Hmm, yeah - I did change the implementation from "always flat" to "follow MyST's implicit toc structure" for patterns.

My primary motivation was around the non-deterministic ordering of the flat files. They were just using the underlying system ordering (e.g. ordered by date modified or something). This felt a little bad.

My secondary motivation was, well... lack of familiarity with JB and intimate familiarity with MyST. So, to me, following the other implicit toc resolution made sense.

I totally understand the reasoning around flat pattern expansion, especially after reading through @nthiery's examples - though I do agree, there is maybe still a use case for the implicit structure I implemented.
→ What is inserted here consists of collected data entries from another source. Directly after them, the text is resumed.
First-principles data

formula; space group; system; method; remark; result; experimental value
In2AlGaSe6; P1; -; PBEsol; doubtful; directional harmonic mean hole mass ⟨1/mh*⟩⁻¹ 1.109 m_0; -
Nb3In; Pm-3n; +0.5% (110) biaxial strain; HSE06; -; mean atomic volume 18.5 Å³ per atom; unstrained Nb3In (Pm-3n): volume = 18.64 Å³/atom (diffraction)
LaYCu2S4; P-3m1; -; r²SCAN; -; electron effective mass m* 0.81 m_0; -
Mg2Zn3STe4; R3m; -; PBEsol; -; electron effective mass m* 0.12 m_0; -
Sn3Se4TeS; Cm; -; optB88-vdW; -; calculated band gap 0.25 eV; -
In4N3Sb; Pm; -; HSE06; -; lowest optical phonon frequency at Γ (imaginary shown as negative) 38.90 cm⁻¹; -
MgPbSi2Sb4; I-4; -; LDA; doubtful: it relaxed to a cell whose proportions differ from the given one's by over 8%; mean atomic volume 30.1 Å³ per atom; -
VPd2Au; P4/mmm; under uniaxial strain of +0.75% in the [100] direction; rSCAN; -; "N(E) within ~0.2 eV of EF 0.841 states/eV per atom; average electron speed at the Fermi level 4.250 10⁵ m/s"; -
MoNi5; P-62m; -; PBEsol; -; lowest optical phonon frequency at Γ (imaginary shown as negative) 151.3 cm⁻¹; -
AgGeSeS2; C2/m; -; BEEF-vdW; -; mean atomic volume 26.2 Å³ per atom; -
Ca4Mg2BiAsSb2; Pm; -; HSE06; without LO-TO splitting; highest phonon wavenumber at q = 0 (without LO–TO splitting) 296 cm⁻¹; -
Zr4Si7Ge; Cm; -; r²SCAN; -; "volumetric mass density 5.178 g/cm^3; average nearest-neighbor distance 2.581 Å; a 7.405 Å; unit cell dimension b 7.351 Å; c 7.698 Å; conventional unit cell angle β 103.9 degrees"; -
CsRbHgTe; F-43m; -; r²SCAN; -; electron effective mass m* 0.35 m_0; -
Ca3SiO; Imma; +2% biaxial strain in the (001) plane, other dimensions held; r²SCAN; -; "total energy per atom referenced to zero strain 8.046 meV per atom; average in-plane stress (tensile positive) 2.966 GPa"; -
HfFeCoGa; F-43m; -; PBEsol; without LO-TO splitting; highest phonon wavenumber at q = 0 (without LO–TO splitting) 250 cm⁻¹; -
AgCoZnGa; F-43m; keeping the IrCoZnGa lattice; HSE06; -; net magnetization 0.40 μB per atom; -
Sc6Hf2N7 (P-3m1), dilute O solute; DFT (PBEsol); heat of solution of oxygen on the nitrogen sublattice: -7.39 eV; ΔH<sub>sol</sub>(O on N site) at saturation: -0.77 eV; relaxation volume of O on the N site: -0.9 Å³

InGaO3 (R3c) by DFT-PBE → average volume per atom 11.6 A^3/atom; vs experiment: InGaO3 (P63/mmc): volume = 11.42 Å³/atom (diffraction)
VInC2 (P3m1), P3m1 ordered phase, 40% dissimilar pairs by SevenNet-l3i5 (machine-learned potential) → average volume per atom 13.9 A^3/atom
Q: What does AFQMC on cohesion (against r²SCAN+rVV10) give for BeLiP [P4/nmm, no. 129]?
A: The cohesive energy correction ΔE_coh from AFQMC is -0.11 eV/atom.

Task: estimate the r²SCAN+U result for F8MoTl [I-4m2, no. 119].
Answer: formation energy -2.34 eV/atom

Q: What does DFT (r2SCAN) give for BaCe2O6Sr [R3, no. 146]?
A: The bulk modulus B is 93 GPa.

Q: What does r²SCAN+rVV10 give for BaBe2As2 [I4/mmm]?
A: The net magnetization is 0.00 μB per atom.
Simulation summary

crystal, space group, case, theory, remark, result, lab value
AsBiLa4PSb, P2/m, -, r2SCAN meta-GGA, -, ρ 6.378 g/cm3; mean distance to the closest neighbouring atom 3.134 Å; unit-cell edge length a 7.774 Å; cell parameter along the b axis 4.488 Å; unit-cell edge length c 7.844 Å; β angle of the conventional unit cell 109.3 deg, -
Cu3Ir4Pb2, P-3m1, -, MS-PBEl, -, DOS within ~0.2 eV of EF 0.544 states/eV per atom, -
TaRu5Al4, P4/mmm, -, HSE06 hybrid DFT, -, DOS within ~0.2 eV of EF 0.404 states/eV per atom, -
ZrV2, I4/mmm, -, r2SCAN meta-GGA, -, phonon-induced electrical resistivity parallel to the basal plane at 300 K 58.37 μΩ·cm; c-axis resistivity due to electron-phonon scattering at 300 K 80.36 μΩ·cm; EPC constant λ 1.082; electron mean free path λ (300 K) 1.800 nm, "ZrV2 (Laves phase, Fd-3m): electron–phonon coupling constant = 0.88"
AsCsLi4PRb, Pmm2, -, DFT (PBEsol), -, volume 25 Å³/atom, -
C2F4GaLu3, Cm, -, r2SCAN meta-GGA, doubtful: two programs disagree under PBEsol, ρ 7.892 g/cm3; unit-cell edge length a 14.54 Å; β angle of the conventional unit cell 100.1 deg, -
AlMgSc, Imma, -, HSE06 hybrid DFT, -, DOS within ~0.2 eV of EF 0.635 states/eV per atom; GH 47.61 GPa; modulus of elasticity (Hill average) 115.7 GPa; νH 0.215; longitudinal acoustic velocity (polycrystalline average) 7.081 km/s; aggregate shear-wave velocity VS 4.268 km/s, -
InPdTi, Cmcm, with the lattice vectors of HfPdIn, HSE06 hybrid DFT, -, calculated band gap 0.0 eV, -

Maybe the next steps here are:

  1. Re-implement flat expansion, but add deterministic ordering, e.g. index first, then alphabetic, etc. Maybe this even uses the existing implicit toc structure without the folder nesting?
  2. Possibly add an option to keep the folder structure, something like this:
    ...
    - pattern: */*/*.md
    folders: true

    and maybe even have the root option, like @nthiery mentioned...?

agoose77 commented 1 week ago

@fwkoch I like your suggestions. It's my feeling that there's value in the TOC being as deterministic as possible, i.e. to capture as much of the detail about the project as possible. Moreover, declaring the full structure gives us a lot more control over things like folder titles, etc.

So, my suggestion is that we use the implicit TOC resolution logic, but flatten it to a list of leaf nodes.